From Elliot Williams on the Hackaday blog:
Mike and I were talking about an interesting smart-glasses hack on the podcast. This was one of those projects where, even if you don’t need a pair of glasses with LEDs on them to help you navigate around, you just couldn’t help but marvel at a lot of the little design choices made throughout.
For instance, I love the way the flex PCB is made to do double duty by wrapping around the battery and forming a battery holder. This struck me as one of those quintessential hacks that only occurs to you because you need it. Necessity is the mother of invention, and all that. There was a problem, how to fit a battery holder in the tiny space, and a set of resources that included a flex PCB substrate. Cleverly mashing that all together ended up with a novel solution. This wouldn’t occur to you if you were just sitting at the beach; you’d have to be designing something electronic, space-constrained, and on a flex PCB to come up with this.
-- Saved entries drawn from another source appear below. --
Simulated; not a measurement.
{"formula": "PbNiF6", "space_group": "R-3", "property": "Bader charges", "method": {"name": "r²SCAN+U (U = 2.4 eV on Ni), with Bader's analysis of the density", "program": "our DFT code", "known_error": "In our tests on over 100 crystals, our DFT code's and VASP's mean charges of an element differed by 0.01 e in the median, and by about 0.3 e at most, in perchlorates, where our DFT code's match a calculation with all the electrons."}, "notes": ["A Bader charge is not an oxidation state: in a salt it's usually smaller, and in an alloy it also counts how the atoms share the space.", "Our own script averages the atoms' charges, and gives any maximum of the density on a bond between two like atoms of a non-metal or metalloid to those atoms.", "The values leave out spin–orbit coupling.", "The remaining notes are on the crystal's structure and ground state.", "In our tests on five chlorides and bromides, the gap in r²SCAN with a U was up to 1.5 eV too narrow. We have tested no fluoride, whose gap may be several eV too narrow.", "r²SCAN+U can choose the wrong magnetic order, or give one to a crystal that really has none."], "structure": {"cell": {"a": 5.115, "c": 14.218}, "sites": [["Pb", "3a", 0, 0, 0], ["Ni", "3b", 0, 0, 0.5], ["F", "18f", 0.0096, 0.3573, 0.2485]], "relaxed_in": "r²SCAN+U (U = 2.4 eV on Ni)", "starting_structure": "a measured one from the Crystallography Open Database"}, "values": {"mean_charges_e": {"Pb": 2.53, "Ni": 1.55, "F": -0.68}, "mean_basin_volumes_Å3": {"Pb": 12.9, "Ni": 8.6, "F": 14.3}}, "ground_state": {"method": "r²SCAN+U", "program": "our DFT code", "energy_above_hull_meV_per_atom": 0, "magnetic_order": "antiferromagnetic"}, "run_times": {"this_property": ["Our DFT code, r²SCAN+U single point with Bader charges (16 atoms, 216 k-points, spin-polarised): 56 s on 16 vCPUs (AMD EPYC)."]}}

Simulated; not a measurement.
{"formula": "Mg6CdIn", "space_group": "P-6m2", "property": "relaxed structure and formation energy", "method": {"name": "r²SCAN", "program": "dft", "known_error": "On alloys and other crystals with few anions or none in our tests, it missed measured formation enthalpies by 0.05 eV per atom and volumes by 1.5% on average. Its competing phases and elements may have used any of our builds. Put on one zero, their energies agreed within 0.13 meV per atom in nine of ten, but about one magnetic run in fifty ended in another state."}, "notes": ["A learned potential took the relaxation's first steps, and DFT finished it. No distortion of lower symmetry was looked for, except any that an order of spins or orbitals brings, so the crystal may be unstable against one.", "The hull is built from a list of measured and predicted phases of these elements, in the same method. Most of those were relaxed by a learned potential and then loosely by DFT, which in a few left the potential's cell as it was.", "The states at the Fermi level are averaged over about 0.1 eV.", "A label such as Mg1 counts that element's sites, in the structure's order.", "The formation energy is relative to hcp Mg, hcp Cd and tetragonal In.", "Our list of phases has no other structure of this formula, so none was compared.", "The relaxed crystal is itself among the listed phases, one from the Materials Project."], "structure": {"cell": {"a": 6.295, "c": 5.083}, "sites": [["Mg", "3j", 0.5003, 0.4997, 0], ["Mg", "3k", 0.8348, 0.1652, 0.5], ["Cd", "1a", 0, 0, 0], ["In", "1d", "1/3", "2/3", 0.5]], "relaxed_in": "r²SCAN", "before_relaxation": {"source": "a calculated one from the Materials Project", "space_group": "P-6m2", "cell": {"a": 6.287, "c": 5.083}, "sites": [["Mg", "3j", 0.5001, 0.4999, 0], ["Mg", "3k", 0.8341, 0.1659, 0.5], ["Cd", "1a", 0, 0, 0], ["In", "1d", "1/3", "2/3", 0.5]]}}, "values": {"formation_energy_eV_per_atom": -0.093, "energy_above_hull_meV_per_atom": 0, "cohesive_energy_eV_per_atom": 1.81, "band_gap_eV": 0.0, "states_at_fermi_level_per_eV_per_atom": 0.34, "unenhanced_sommerfeld_coefficient_mJ_per_K2_per_mol_of_atoms": 0.81, "density_g_per_cm3": 3.55, "volume_Å3_per_atom": 21.8, "magnetic_order": "none", "dimensions_of_bonding": 3, "is_polar": false, "nearest_neighbours_Å": {"Mg–Cd": 3.11, "Mg–In": 3.13}, "neighbours": {"Mg1": "2 In at 3.13 Å, 8 Mg (4 at 3.13, 2 at 3.14 and 2 at 3.15 Å) and 2 Cd at 3.15 Å [anticuboctahedron]", "Mg2": "2 Cd at 3.11 Å, 8 Mg (2 at 3.12, 4 at 3.13 and 2 at 3.18 Å) and 2 In at 3.15 Å [anticuboctahedron]", "Cd": "12 Mg (6 at 3.11 and 6 at 3.15 Å) [anticuboctahedron]", "In": "12 Mg (6 at 3.13 and 6 at 3.15 Å) [anticuboctahedron]"}, "lowest_mixture_of_other_formulas": [{"formula": "Mg3Cd", "space_group": "P6_3/mmc", "share_of_atoms": 0.5, "formation_energy_eV_per_atom": -0.075, "structure_is_from": "the Materials Project"}, {"formula": "Mg3In", "space_group": "Pm-3m", "share_of_atoms": 0.5, "formation_energy_eV_per_atom": -0.111, "structure_is_from": "the Materials Project"}], "energy_above_that_mixture_meV_per_atom": 0}, "notes_on_the_results": {"notes": ["No moments survive from a start with parallel spins."]}, "run_times": {"relaxation_and_ground_state": ["r²SCAN single point, 3 runs (8 atoms): from 6 s (80 k-points, spin-polarised) to 15 s (640 k-points) on 4 vCPUs, summing to 27 s.", "r²SCAN single point (8 atoms, 252 k-points, spin-polarised, light settings): 5 s on 16 vCPUs (AMD EPYC).", "r²SCAN relaxation, 2 runs (8 atoms, 4 steps): 20 s (288 k-points) and 24 s (640 k-points) on 4 vCPUs (Intel Xeon).", "r²SCAN single point with band energies (8 atoms, 392 k-points, bands at 136 k-points): 28 s on 4 vCPUs (Intel Xeon 6975P-C).", "Together these used 7.9 vCPU-minutes."]}}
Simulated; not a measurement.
{"formula": "Hg(AsF6)F", "space_group": "P2_1/c", "property": "electric field gradients and quadrupole couplings", "method": {"name": "r²SCAN+rVV10", "program": "dft", "known_error": "In our tests on 74 crystals, 83 quadrupole couplings of various elements lay typically 10% from the measured ones, and within 25% four times in five, though small ones can be far off."}, "notes": ["The gradients are for atoms at rest. Vzz is the tensor's principal value of largest size. A coupling is the size of eQVzz/h, for the isotope's tabulated quadrupole moment Q (Stone, IAEA, INDC(NDS)-0833, 2021). A site's number counts its element's sites in the structure's order. The gradients are calculated with harder PAW data than usual, which can change the gradients at elements other than Hg by about a tenth.", "Spin–orbit coupling is left out, which can move the gradients at and beside Hg. In our tests it moved some heavy elements' by next to nothing, and Bi's in Bi₂Se₃ by over half.", "The remaining notes are on the crystal's structure and ground state.", "The gap of a halide in r²SCAN+rVV10 is typically 25 to 35% too narrow, by our tests.", "With spin–orbit coupling a gap in r²SCAN+rVV10 is usually too narrow, so it needn't be nearer the real one than the gap without."], "caution": "The crystal's structure or ground state is in some doubt; see the notes after the results.", "structure": {"cell": {"a": 7.121, "b": 9.446, "c": 7.824, "beta": 107.1}, "sites": [["Hg", "4e", 0.1972, 0.2503, 0.4087], ["As", "4e", 0.3232, 0.5691, 0.6989], ["F", "4e", 0.1521, -0.002, 0.3004], ["F", "4e", 0.1926, 0.7269, 0.6615], ["F", "4e", 0.1457, 0.1804, 0.6437], ["F", "4e", 0.1795, -0.0087, -0.0104], ["F", "4e", 0.4695, 0.6285, 0.9033], ["F", "4e", 0.4372, 0.0956, 0.2325], ["F", "4e", 0.4909, 0.6325, 0.5958]], "relaxed_in": "r²SCAN+rVV10", "starting_structure": "a measured one from the Crystallography Open Database"}, "values": {"sites": {"As": {"Vzz_1e21_V_per_m2": 1.36, "asymmetry": 0.69, "isotope": "75As", "quadrupole_coupling_size_MHz": 10.2, "highest_NQR_line_MHz": 5.5}, "F1": {"Vzz_1e21_V_per_m2": 18.4, "asymmetry": 0.18}, "F2": {"Vzz_1e21_V_per_m2": 19.9, "asymmetry": 0.12}, "F3": {"Vzz_1e21_V_per_m2": 18.4, "asymmetry": 0.38}, "F4": {"Vzz_1e21_V_per_m2": 18.7, "asymmetry": 0.21}, "F5": {"Vzz_1e21_V_per_m2": 20.7, "asymmetry": 0.05}, "F6": {"Vzz_1e21_V_per_m2": 18.9, "asymmetry": 0.06}, "F7": {"Vzz_1e21_V_per_m2": 20.8, "asymmetry": 0.02}}}, "ground_state": {"method": "r²SCAN+rVV10", "program": "dft", "energy_above_hull_meV_per_atom": 0, "magnetic_order": "none"}, "notes_on_the_results": {"notes": ["Among the atoms of Hg, Vzz lies along 2 different directions.", "The remaining notes are on the crystal's structure and ground state.", "Its volume ends 6% smaller than in the measured structure from which it began. The calculation leaves out thermal and zero-point expansion.", "The ground state's band edges weren't searched for again with spin–orbit coupling, so its gap with that may be too wide."]}, "run_times": {"this_property": ["r²SCAN+rVV10 single point with electric field gradients (36 atoms, 72 k-points, 800 eV cutoff): 51 s on 16 vCPUs (AMD EPYC)."]}}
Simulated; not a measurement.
{"formula": "CaMg3Pd", "space_group": "Cmmm", "property": "Bader charges", "method": {"name": "r²SCAN, with Bader's analysis of the density", "program": "our DFT code", "known_error": "In our tests on over 100 crystals, our DFT code's and VASP's mean charges of an element differed by 0.01 e in the median, and by about 0.3 e at most, in perchlorates, where our DFT code's match a calculation with all the electrons."}, "notes": ["Sites are numbered by element in the order of the structure's list, and are given only where an element's atoms differ by 0.05 e or more.", "A Bader charge is not an oxidation state: in a salt it's usually smaller, and in an alloy it also counts how the atoms share the space.", "Our own script averages the atoms' charges, and gives any maximum of the density on a bond between two like atoms of a non-metal or metalloid to those atoms.", "Electrons between the atoms, as in an electride, count as an atom's unless the density has a maximum there."], "values": {"mean_charges_e": {"Ca": 1.3, "Mg": 0.75, "Pd": -3.55}, "charges_of_unlike_sites_e": {"Mg1": 1.18, "Mg2": 1.37, "Mg3": 0.49}, "mean_basin_volumes_Å3": {"Ca": 16.8, "Mg": 16.9, "Pd": 49.0}}, "structure": {"cell": {"a": 8.652, "b": 12.667, "c": 4.253}, "sites": [["Ca", "4i", 0, 0.2934, 0], ["Mg", "2a", 0, 0, 0], ["Mg", "2c", 0.5, 0, 0.5], ["Mg", "8q", 0.1968, 0.1225, 0.5], ["Pd", "4g", 0.3104, 0, 0]], "relaxed_in": "r²SCAN", "starting_structure": "a calculated one from the Alexandria database"}, "ground_state": {"method": "r²SCAN", "program": "our DFT code", "energy_above_hull_meV_per_atom": 9, "magnetic_order": "none"}, "run_times": {"this_property": ["Our DFT code, r²SCAN single point with Bader charges (10 atoms, 384 k-points): 29 s on 4 vCPUs (AMD EPYC)."]}}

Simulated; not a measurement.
{"formula": "Sr2MnPd3Sn4", "space_group": "P-4m2", "property": "magnetic ground state among collinear orders", "method": {"name": "r²SCAN", "program": "dft", "known_error": "On metals of V to Ni other than oxides and halides in our tests, it told rightly whether a magnet has a net moment or is an antiferromagnet in 82 of 96, made strong magnets' net moments 14% too large on average, and gave moments to 13 of 22 that have no magnetic order. Its competing phases and elements may have used any of our builds. Put on one zero, their energies agreed within 0.13 meV per atom in nine of ten, but about one magnetic run in fifty ended in another state."}, "notes": ["The moments are spins alone, and a site's is that within a sphere whose radius is about 0.4 of its atom's shortest bond.", "A label such as Sn3 counts that element's sites, in the structure's order.", "The values with spin–orbit coupling rest on a further run, with no atom moved and the spins started along c. All the others leave it out.", "Plain r²SCAN's moments in the antiferromagnetic metals that we tested were about right where the measured ones are large, but 1 to 2 μB too high where those are about 2 μB or less. Plain r²SCAN also gives moments, small or large, to many metals that have no magnetic order."], "caution": "Some of these results are doubtful; see the notes after them.", "values": {"magnetic_order": "antiferromagnetic", "kind_of_order_is_decided_in_this_method": true, "net_moment_μB_per_formula_unit": 0.0, "site_moments_μB": {"Mn": [4.01, -4.01], "Sn3": [0.09, -0.09]}, "with_spin_orbit": {"sizes_of_spin_moments_μB": {"Mn": 4.02}}, "without_it_on_the_same_k_points": {"sizes_of_spin_moments_μB": {"Mn": 4.02}}, "list_of_orders": [{"order": "the ground state's order (spins opposed in none of the Mn–Mn pairs at 4.60 Å and all at 11.15 Å)", "energy_meV_per_magnetic_atom": -4.5}, {"order": "spins opposed in none of the Mn–Mn pairs at 4.60 Å and half at 11.15 Å", "energy_meV_per_magnetic_atom": -1.7}, {"order": "parallel spins", "energy_meV_per_magnetic_atom": 0}, {"order": "spins opposed in 1/4 of the Mn–Mn pairs at 4.60 Å and all at 11.15 Å", "energy_meV_per_magnetic_atom": 30}, {"order": "spins opposed in all of the Mn–Mn pairs at 4.60 Å and none at 11.15 Å", "energy_meV_per_magnetic_atom": 116}]}, "structure": {"cell": {"a": 4.578, "c": 11.236}, "sites": [["Sr", "2g", 0, 0.5, 0.2474], ["Mn", "1a", 0, 0, 0], ["Pd", "1b", 0.5, 0.5, 0], ["Pd", "2g", 0, 0.5, 0.6286], ["Sn", "1c", 0.5, 0.5, 0.5], ["Sn", "1d", 0, 0, 0.5], ["Sn", "2g", 0, 0.5, 0.869]], "relaxed_in": "r²SCAN", "starting_structure": "a calculated one from the Alexandria database"}, "ground_state": {"method": "r²SCAN", "program": "dft", "energy_above_hull_meV_per_atom": 36}, "notes_on_the_results": {"notes": ["By their coarse meshes of k-points, the list's energies can be several meV off.", "Spins are parallel out to 10.24 Å, and opposed in all of the Mn–Mn pairs at 11.24 Å and in all at 12.13 Å. The spins form alternating (001) layers, 11.2 Å apart.", "This is the lowest state found from eight collinear starts. The list's distances and energies, per Mn, are from rougher runs with fewer k-points, on the structure relaxed from parallel spins. With the two compared states relaxed and with the full k-points, this state lies 4.4 meV per Mn below parallel spins. The list leaves out further states, from +54 up."]}}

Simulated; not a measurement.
{"formula": "Rb3Ta(O2)4", "space_group": "I-42m", "property": "second-order optical susceptibility", "method": {"name": "r²SCAN perturbation theory to third order, for the electrons at low frequency with the ions held", "program": "The DFT code, with our own scripts for the figures over directions", "known_error": "In our tests on 17 crystals with gaps over 1.5 eV in r²SCAN, a main entry was typically 15% from the one measured with infrared light and at worst 3 times it, in NaNO₂, and small entries were far rougher."}, "notes": ["The response has local fields but no excitons, and keeps r²SCAN's own gap, which is about 4.0 eV on its k-mesh, though a mesh can miss the band edges.", "d is half of χ⁽²⁾, in Voigt's notation with x, y and z along a, b and c. Symmetry, and Kleinman's at low frequency, gives the entries that aren't listed, and all change sign in the inverted crystal.", "A powder's d is Kurtz and Perry's root mean square over orientations, which ignores phase matching. The largest d is a size, without its sign.", "Miller's ratio is the powder's d over the cube of the mean linear susceptibility.", "The values leave out spin–orbit coupling.", "The remaining notes are on the crystal's structure and ground state.", "In a wide-gap oxide of Ti, V, Nb, Ta, Mo or W, the gap in r²SCAN is typically 0 to 15% below the measured edge of absorption, by our tests."], "values": {"powder_d_pm_per_V": 0.54, "largest_d_with_pump_and_harmonic_polarised_alike_pm_per_V": 0.73, "light_polarised_for_that_d": "at θ = 55° from z and φ = 45° from x", "d_pm_per_V": {"d14": -0.64}, "refractive_indices_for_light_polarised": {"across c": 1.613, "along c": 1.625}, "miller_ratio_pm_per_V": 0.128}, "structure": {"cell": {"a": 7.096, "c": 7.977}, "sites": [["Rb", "2a", 0, 0, 0], ["Rb", "4d", 0, 0.5, 0.25], ["Ta", "2b", 0, 0, 0.5], ["O", "8i", 0.135, 0.135, 0.3153], ["O", "8i", 0.2045, 0.2045, 0.4809]], "relaxed_in": "r²SCAN", "starting_structure": "a calculated one from the Materials Project"}, "ground_state": {"method": "r²SCAN", "program": "dft", "energy_above_hull_meV_per_atom": 96, "magnetic_order": "none"}, "run_times": {"this_property": ["r²SCAN DFPT Raman tensors and χ⁽²⁾ with their ground state (12 atoms, 3×3×3 k-mesh, further k-points of its own for the field's response): 5 s on one H100 GPU."]}}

Mike made an offhand comment about how sometimes you just need to finish a project for the good ideas and clever solutions that you’ll come up with along the way, and I think this battery holder example drives that point home. I can’t count the number of my projects that may or may not have been dumb in retrospect, but along the way I came up with a little trick that I’ll end up using in many further projects, outliving the original application.
Finishing up a project on principle is a reasonable goal just on its own. But when the process of seeing something to conclusion is the generator of new and interesting challenges and solutions, it’s even more valuable. So if you’re stuck on a project, and not sure you want to take it all the way, consider if the journey itself could be the destination, and look at it as an opportunity to come up with that next long-lasting trick.